About this task:
Collect every line below that contains the word "equibiaxial".

[Records from a data source]
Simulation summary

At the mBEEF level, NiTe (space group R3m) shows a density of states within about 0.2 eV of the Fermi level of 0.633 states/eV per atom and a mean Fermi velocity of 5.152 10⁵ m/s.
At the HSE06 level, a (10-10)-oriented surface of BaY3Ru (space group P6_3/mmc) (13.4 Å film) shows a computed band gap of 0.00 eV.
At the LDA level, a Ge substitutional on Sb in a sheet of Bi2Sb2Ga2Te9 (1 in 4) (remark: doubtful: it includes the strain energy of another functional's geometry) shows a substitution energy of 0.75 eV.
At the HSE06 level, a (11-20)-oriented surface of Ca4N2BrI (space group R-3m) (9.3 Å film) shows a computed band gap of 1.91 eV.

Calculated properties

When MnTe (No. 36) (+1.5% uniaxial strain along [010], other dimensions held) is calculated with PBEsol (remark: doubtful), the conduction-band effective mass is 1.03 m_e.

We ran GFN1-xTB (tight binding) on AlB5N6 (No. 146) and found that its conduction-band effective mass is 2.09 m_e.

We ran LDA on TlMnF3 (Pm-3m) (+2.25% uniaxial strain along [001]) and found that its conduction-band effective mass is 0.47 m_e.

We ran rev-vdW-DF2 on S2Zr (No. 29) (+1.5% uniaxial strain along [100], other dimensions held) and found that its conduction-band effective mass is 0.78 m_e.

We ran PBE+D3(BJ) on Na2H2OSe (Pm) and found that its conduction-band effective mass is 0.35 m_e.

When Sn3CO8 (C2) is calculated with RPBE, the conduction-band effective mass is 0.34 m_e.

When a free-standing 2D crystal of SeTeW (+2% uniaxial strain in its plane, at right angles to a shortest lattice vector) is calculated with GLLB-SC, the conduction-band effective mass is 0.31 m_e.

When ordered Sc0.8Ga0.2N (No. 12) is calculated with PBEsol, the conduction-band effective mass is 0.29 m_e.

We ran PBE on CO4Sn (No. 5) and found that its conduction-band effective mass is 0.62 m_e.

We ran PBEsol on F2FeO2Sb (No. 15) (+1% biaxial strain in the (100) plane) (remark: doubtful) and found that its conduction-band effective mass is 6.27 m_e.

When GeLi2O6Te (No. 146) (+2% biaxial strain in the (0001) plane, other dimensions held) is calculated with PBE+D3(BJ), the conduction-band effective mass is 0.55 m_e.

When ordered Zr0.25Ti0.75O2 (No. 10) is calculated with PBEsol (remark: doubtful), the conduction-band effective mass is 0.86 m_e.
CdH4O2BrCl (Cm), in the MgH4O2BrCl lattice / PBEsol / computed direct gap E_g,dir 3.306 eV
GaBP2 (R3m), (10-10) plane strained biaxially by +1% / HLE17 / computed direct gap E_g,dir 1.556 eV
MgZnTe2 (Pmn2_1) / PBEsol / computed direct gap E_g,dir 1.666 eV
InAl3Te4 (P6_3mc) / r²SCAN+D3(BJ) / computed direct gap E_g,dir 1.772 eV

--

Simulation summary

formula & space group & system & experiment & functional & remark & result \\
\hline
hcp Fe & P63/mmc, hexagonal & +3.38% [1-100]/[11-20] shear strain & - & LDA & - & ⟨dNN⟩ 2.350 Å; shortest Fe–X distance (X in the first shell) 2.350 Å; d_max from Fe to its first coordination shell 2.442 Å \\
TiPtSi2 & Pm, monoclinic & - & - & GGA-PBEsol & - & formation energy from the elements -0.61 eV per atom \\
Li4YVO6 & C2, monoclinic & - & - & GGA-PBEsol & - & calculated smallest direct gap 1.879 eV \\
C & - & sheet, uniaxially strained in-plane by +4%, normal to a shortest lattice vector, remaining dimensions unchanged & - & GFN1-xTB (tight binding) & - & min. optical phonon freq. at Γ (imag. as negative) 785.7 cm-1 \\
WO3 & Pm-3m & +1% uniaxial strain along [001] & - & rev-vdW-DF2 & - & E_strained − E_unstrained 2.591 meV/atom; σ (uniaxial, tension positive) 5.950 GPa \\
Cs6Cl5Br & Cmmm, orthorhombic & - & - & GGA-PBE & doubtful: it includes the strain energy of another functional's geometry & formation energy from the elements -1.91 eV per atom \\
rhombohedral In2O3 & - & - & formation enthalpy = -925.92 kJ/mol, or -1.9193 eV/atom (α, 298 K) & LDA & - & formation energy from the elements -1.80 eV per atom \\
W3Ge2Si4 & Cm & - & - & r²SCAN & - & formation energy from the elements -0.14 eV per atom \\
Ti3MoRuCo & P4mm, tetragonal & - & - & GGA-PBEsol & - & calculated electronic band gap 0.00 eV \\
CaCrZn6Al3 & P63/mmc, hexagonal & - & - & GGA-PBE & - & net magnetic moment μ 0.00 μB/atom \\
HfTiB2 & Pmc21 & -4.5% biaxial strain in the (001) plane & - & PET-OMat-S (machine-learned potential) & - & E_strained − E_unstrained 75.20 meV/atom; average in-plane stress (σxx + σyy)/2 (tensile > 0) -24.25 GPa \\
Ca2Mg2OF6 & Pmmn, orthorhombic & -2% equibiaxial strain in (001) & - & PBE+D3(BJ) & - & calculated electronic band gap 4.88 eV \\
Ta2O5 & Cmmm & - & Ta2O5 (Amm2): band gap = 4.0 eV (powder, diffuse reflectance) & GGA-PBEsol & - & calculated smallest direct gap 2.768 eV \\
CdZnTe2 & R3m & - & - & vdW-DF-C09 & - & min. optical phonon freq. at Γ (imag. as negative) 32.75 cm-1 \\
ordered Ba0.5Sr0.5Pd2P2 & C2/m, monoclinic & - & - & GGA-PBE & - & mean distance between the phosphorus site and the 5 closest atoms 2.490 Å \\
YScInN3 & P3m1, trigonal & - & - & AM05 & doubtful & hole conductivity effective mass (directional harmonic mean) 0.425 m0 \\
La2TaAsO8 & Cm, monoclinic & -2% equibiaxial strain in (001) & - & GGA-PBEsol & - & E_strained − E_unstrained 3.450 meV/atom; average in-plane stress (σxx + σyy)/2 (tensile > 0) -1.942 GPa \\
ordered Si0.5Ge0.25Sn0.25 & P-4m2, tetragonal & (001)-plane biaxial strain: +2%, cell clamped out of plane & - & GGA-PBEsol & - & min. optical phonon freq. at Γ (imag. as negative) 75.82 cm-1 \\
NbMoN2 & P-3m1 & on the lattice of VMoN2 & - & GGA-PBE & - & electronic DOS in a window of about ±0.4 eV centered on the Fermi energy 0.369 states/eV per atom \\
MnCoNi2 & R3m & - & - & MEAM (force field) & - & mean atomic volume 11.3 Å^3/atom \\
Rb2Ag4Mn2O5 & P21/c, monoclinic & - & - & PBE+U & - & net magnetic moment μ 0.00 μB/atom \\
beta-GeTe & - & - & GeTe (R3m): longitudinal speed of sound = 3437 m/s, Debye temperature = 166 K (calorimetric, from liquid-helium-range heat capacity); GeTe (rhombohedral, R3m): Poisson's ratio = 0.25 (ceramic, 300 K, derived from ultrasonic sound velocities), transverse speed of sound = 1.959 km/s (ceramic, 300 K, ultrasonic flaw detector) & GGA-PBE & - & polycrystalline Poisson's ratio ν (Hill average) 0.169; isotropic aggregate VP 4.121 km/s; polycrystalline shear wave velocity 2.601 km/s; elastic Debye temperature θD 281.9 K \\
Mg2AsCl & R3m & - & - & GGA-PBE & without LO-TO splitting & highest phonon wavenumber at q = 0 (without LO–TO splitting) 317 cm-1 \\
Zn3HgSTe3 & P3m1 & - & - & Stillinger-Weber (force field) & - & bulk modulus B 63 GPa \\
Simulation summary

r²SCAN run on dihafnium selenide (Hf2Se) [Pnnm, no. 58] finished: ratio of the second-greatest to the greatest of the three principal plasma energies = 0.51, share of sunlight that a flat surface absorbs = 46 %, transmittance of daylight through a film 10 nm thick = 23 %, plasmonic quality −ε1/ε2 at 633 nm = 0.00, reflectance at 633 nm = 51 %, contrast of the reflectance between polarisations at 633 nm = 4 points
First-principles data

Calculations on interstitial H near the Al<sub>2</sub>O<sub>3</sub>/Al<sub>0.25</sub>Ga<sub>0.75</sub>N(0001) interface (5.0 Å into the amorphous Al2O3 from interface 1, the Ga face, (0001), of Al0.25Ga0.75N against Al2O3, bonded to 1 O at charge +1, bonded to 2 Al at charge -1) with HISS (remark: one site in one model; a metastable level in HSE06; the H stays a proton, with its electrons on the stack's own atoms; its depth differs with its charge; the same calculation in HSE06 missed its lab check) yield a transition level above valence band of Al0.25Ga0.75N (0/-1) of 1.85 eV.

==

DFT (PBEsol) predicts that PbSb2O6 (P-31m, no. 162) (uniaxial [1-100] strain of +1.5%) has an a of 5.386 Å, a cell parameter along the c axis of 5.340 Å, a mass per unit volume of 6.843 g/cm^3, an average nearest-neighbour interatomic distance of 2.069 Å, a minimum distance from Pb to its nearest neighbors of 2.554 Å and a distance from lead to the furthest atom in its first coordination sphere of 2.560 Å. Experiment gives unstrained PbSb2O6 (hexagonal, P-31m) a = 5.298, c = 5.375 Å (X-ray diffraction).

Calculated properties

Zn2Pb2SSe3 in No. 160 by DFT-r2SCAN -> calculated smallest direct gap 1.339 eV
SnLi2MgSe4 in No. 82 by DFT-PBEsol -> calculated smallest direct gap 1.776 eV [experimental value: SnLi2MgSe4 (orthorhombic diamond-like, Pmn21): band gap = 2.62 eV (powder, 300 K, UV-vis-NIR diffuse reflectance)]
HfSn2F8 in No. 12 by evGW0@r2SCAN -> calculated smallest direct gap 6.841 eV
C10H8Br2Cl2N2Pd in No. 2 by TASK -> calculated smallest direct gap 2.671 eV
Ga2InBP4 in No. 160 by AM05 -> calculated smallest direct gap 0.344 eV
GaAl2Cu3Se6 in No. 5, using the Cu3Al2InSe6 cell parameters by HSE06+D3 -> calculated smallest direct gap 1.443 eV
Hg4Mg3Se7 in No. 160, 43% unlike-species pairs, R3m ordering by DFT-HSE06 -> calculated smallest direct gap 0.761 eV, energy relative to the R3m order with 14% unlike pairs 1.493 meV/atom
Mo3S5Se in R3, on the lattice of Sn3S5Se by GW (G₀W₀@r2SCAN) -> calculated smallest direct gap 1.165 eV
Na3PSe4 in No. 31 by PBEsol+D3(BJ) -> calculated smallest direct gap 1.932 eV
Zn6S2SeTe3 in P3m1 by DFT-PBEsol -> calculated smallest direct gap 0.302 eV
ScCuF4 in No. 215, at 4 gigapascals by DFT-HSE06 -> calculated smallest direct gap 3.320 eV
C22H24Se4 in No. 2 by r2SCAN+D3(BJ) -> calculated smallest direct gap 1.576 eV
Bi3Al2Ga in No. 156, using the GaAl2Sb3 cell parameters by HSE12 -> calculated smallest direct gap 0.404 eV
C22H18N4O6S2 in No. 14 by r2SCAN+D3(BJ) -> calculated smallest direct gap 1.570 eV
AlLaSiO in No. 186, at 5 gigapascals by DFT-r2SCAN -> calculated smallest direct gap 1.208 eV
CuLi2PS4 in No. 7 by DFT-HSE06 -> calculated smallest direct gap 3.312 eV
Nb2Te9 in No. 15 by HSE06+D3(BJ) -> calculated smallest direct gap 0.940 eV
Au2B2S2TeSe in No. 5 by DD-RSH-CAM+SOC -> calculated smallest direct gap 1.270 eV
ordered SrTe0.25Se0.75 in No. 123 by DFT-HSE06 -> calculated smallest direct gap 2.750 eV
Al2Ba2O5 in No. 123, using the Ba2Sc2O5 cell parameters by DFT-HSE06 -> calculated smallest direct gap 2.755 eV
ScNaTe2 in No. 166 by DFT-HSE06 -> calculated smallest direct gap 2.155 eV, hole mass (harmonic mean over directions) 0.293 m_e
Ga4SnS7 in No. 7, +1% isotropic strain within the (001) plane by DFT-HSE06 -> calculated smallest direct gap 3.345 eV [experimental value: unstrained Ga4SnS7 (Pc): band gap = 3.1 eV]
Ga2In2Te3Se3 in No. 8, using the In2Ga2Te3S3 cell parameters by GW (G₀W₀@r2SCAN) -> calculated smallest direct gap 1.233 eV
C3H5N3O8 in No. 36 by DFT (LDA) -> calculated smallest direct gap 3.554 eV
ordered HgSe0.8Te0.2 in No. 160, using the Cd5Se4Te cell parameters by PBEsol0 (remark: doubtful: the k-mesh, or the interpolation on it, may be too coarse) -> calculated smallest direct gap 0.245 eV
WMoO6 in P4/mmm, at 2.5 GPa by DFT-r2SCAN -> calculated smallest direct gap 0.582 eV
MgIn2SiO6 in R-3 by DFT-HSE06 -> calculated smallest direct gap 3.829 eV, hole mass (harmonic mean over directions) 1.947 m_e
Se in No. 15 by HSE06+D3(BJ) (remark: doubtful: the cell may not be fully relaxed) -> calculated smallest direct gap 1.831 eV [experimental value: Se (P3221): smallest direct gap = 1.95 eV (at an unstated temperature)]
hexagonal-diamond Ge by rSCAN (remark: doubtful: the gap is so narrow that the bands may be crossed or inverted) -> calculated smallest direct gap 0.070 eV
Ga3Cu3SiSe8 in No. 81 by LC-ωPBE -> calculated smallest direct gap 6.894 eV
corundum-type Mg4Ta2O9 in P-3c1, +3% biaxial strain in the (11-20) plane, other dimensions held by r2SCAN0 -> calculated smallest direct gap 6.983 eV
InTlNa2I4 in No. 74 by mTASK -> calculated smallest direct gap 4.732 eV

Your solution:
Ca2Mg2OF6 & Pmmn, orthorhombic & -2% equibiaxial strain in (001) & - & PBE+D3(BJ) & - & calculated electronic band gap 4.88 eV \\
La2TaAsO8 & Cm, monoclinic & -2% equibiaxial strain in (001) & - & GGA-PBEsol & - & E_strained − E_unstrained 3.450 meV/atom; average in-plane stress (σxx + σyy)/2 (tensile > 0) -1.942 GPa \\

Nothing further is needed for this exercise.